[WORK TO COMPLETE]:
Return, exactly as written, every line from the first line of the data below through the line that contains "When AlAsO4 (P3221)".

[TASK MATERIAL]:

With strained cells' stresses (r2SCAN+rVV10), we obtain for Sr4Sb2Te (I-42d) (temperature: 300, bands: hse06, carriers: electrons, doping: 19) a longitudinal modulus CL as entered in AMSET of 67 GPa.
Calculations on MgAl2GeSe2 (I-4m2) with HSE06 (remark: or more) yield a mh* in the heaviest direction (HSE06) of 50 mₑ.
With a learned potential, at 300 K with vibrations, on a structure that the potential relaxed and DFT didn't, we obtain for MgAl38SiSb40 (P-42m) a MLIP atomic volume at 300 K with phonon contributions of 29.02 Å³ per atom.
With HSE06 with spin-orbit coupling, we obtain for Bi5Sb3C6H12Te10Cl4 (P1) an offset of the smallest direct gap above the band gap from the HSE06 hybrid functional with spin-orbit interaction of 0.01 eV.
Calculations on NbSI2 (C2) with r2SCAN+D4 yield a magnetization M of 0.0 μ_B/atom.
When AlAsO4 (P3221) is measured, the density is 3.25 g/cm³ (trigonal, 298 K). Calculations on α-AlAsO4 with r²SCAN yield a volumetric mass density of 3.33 g cm⁻³, an energy above the convex hull of competing phases of -91 meV/atom and a cohesive energy (E_coh) of 5.15 eV/atom.
Calculations on Sr5Ge2N6 (C2/c) with HSE06 yield an atomic volume of 17 Å³ per atom.
With r²SCAN, we obtain for HfZr3N4 (Pm-3m) an enthalpy of formation of -1.9 eV/atom.
Calculations on Cu13Al2SnS16 (Cm) with r²SCAN yield an atomic volume of 18 Å³ per atom.
With HSE06, on the structure from r2SCANh, we obtain for LuGa(BO3)2 (R-3) an optical dielectric constant ε∞ calculated with HSE06 of 3.24.
Calculations on the (210) surface of HBr (Pnma) with r2SCAN+D4 yield a surface energy per unit area of 0.1 J/m2.
With r²SCAN, we obtain for Sr2TaO4 (I4/mmm) a magnetization M of 0.0 μ_B/atom.
With r²SCAN, we obtain for Sc5Ge3(10-12) (P63/mcm) a surface energy per unit area of 1.4 J/m2.
Measurements on SrPbO3 (Pnma) find a volume of 14.54 Å³/atom (diffraction). With HSE06, we obtain for orthorhombic SrPbO3 (Pnma) an atomic volume of 15 Å³ per atom.
With r2SCAN+rVV10, we obtain for Ge3Te2Se(11-20) (P3m1) a surface energy per unit area of 0.5 J/m2.
With r2SCAN+rVV10, for the best-conducting or the mean polarisation, we obtain for PoTe (Fm-3m) a first plasmon energy Ep (best-conducting or mean polarisation) of 5.42 eV.
With r2SCAN+rVV10, we obtain for LiGe2Br5 (Imm2) a computed band gap of 2.3 eV.
With r²SCAN, we obtain for KNa5(O2)3 (Amm2) an enthalpy of formation of -1.2 eV/atom.
With r2SCAN+rVV10, we obtain for BaGeO(TeO3)2 (Ama2) a volumetric mass density of 6.11 g cm⁻³, an energy above the convex hull of competing phases of 60 meV/atom and a cohesive energy (E_coh) of 4.60 eV/atom.
Calculations on MgBeMn2Al4Mo3O16(01-11) (P3m1) with r²SCAN yield a surface energy per unit area of 1.4 J/m2.
With HSE06, we obtain for CuPtCl4 (Pbam) a computed band gap of 2.3 eV.
Calculations on CaPbSnTe3 (Imm2) (temperature: 600, bands: hse06, carriers: holes, doping: 19) with AMSET without the carriers' screening of phonons (r2SCAN's bands fitted to HSE06's, with spin-orbit coupling) yield a thermoelectric power from AMSET for 10¹⁹ holes/cm³ at 600 K of 303 μV K⁻¹, a p-type PF_max (AMSET, 600 K) of 17.4 μW/(cm K²), an AMSET best-axis power factor S²σ at optimal hole doping at 600 K of 56.1 μW/(cm K²), a p-type power factor anisotropy at 600 K (AMSET, best-axis peak over worst-axis value at the same doping) of 13.8 and a maximum p-type thermoelectric figure of merit at 600 K (assumed κL) of 0.53.
With HSE06, we obtain for Cs2Hf7O15 (C2/m) a computed smallest direct band-gap energy Eg,dir of 6.39 eV.
With r2SCAN+U, we obtain for Ca4Al3CrSiBO14 (P1) (remark: without LO-TO splitting) a highest optical phonon frequency at Γ of 1049 cm-1.
With r²SCAN, we obtain for Ba2BiAlSe5 (Pnma) a volumetric mass density of 5.40 g cm⁻³, an energy above the convex hull of competing phases of -22 meV/atom and a cohesive energy (E_coh) of 4.06 eV/atom.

[EXERCISE ANSWER]:
With strained cells' stresses (r2SCAN+rVV10), we obtain for Sr4Sb2Te (I-42d) (temperature: 300, bands: hse06, carriers: electrons, doping: 19) a longitudinal modulus CL as entered in AMSET of 67 GPa.
Calculations on MgAl2GeSe2 (I-4m2) with HSE06 (remark: or more) yield a mh* in the heaviest direction (HSE06) of 50 mₑ.
With a learned potential, at 300 K with vibrations, on a structure that the potential relaxed and DFT didn't, we obtain for MgAl38SiSb40 (P-42m) a MLIP atomic volume at 300 K with phonon contributions of 29.02 Å³ per atom.
With HSE06 with spin-orbit coupling, we obtain for Bi5Sb3C6H12Te10Cl4 (P1) an offset of the smallest direct gap above the band gap from the HSE06 hybrid functional with spin-orbit interaction of 0.01 eV.
Calculations on NbSI2 (C2) with r2SCAN+D4 yield a magnetization M of 0.0 μ_B/atom.
When AlAsO4 (P3221) is measured, the density is 3.25 g/cm³ (trigonal, 298 K). Calculations on α-AlAsO4 with r²SCAN yield a volumetric mass density of 3.33 g cm⁻³, an energy above the convex hull of competing phases of -91 meV/atom and a cohesive energy (E_coh) of 5.15 eV/atom.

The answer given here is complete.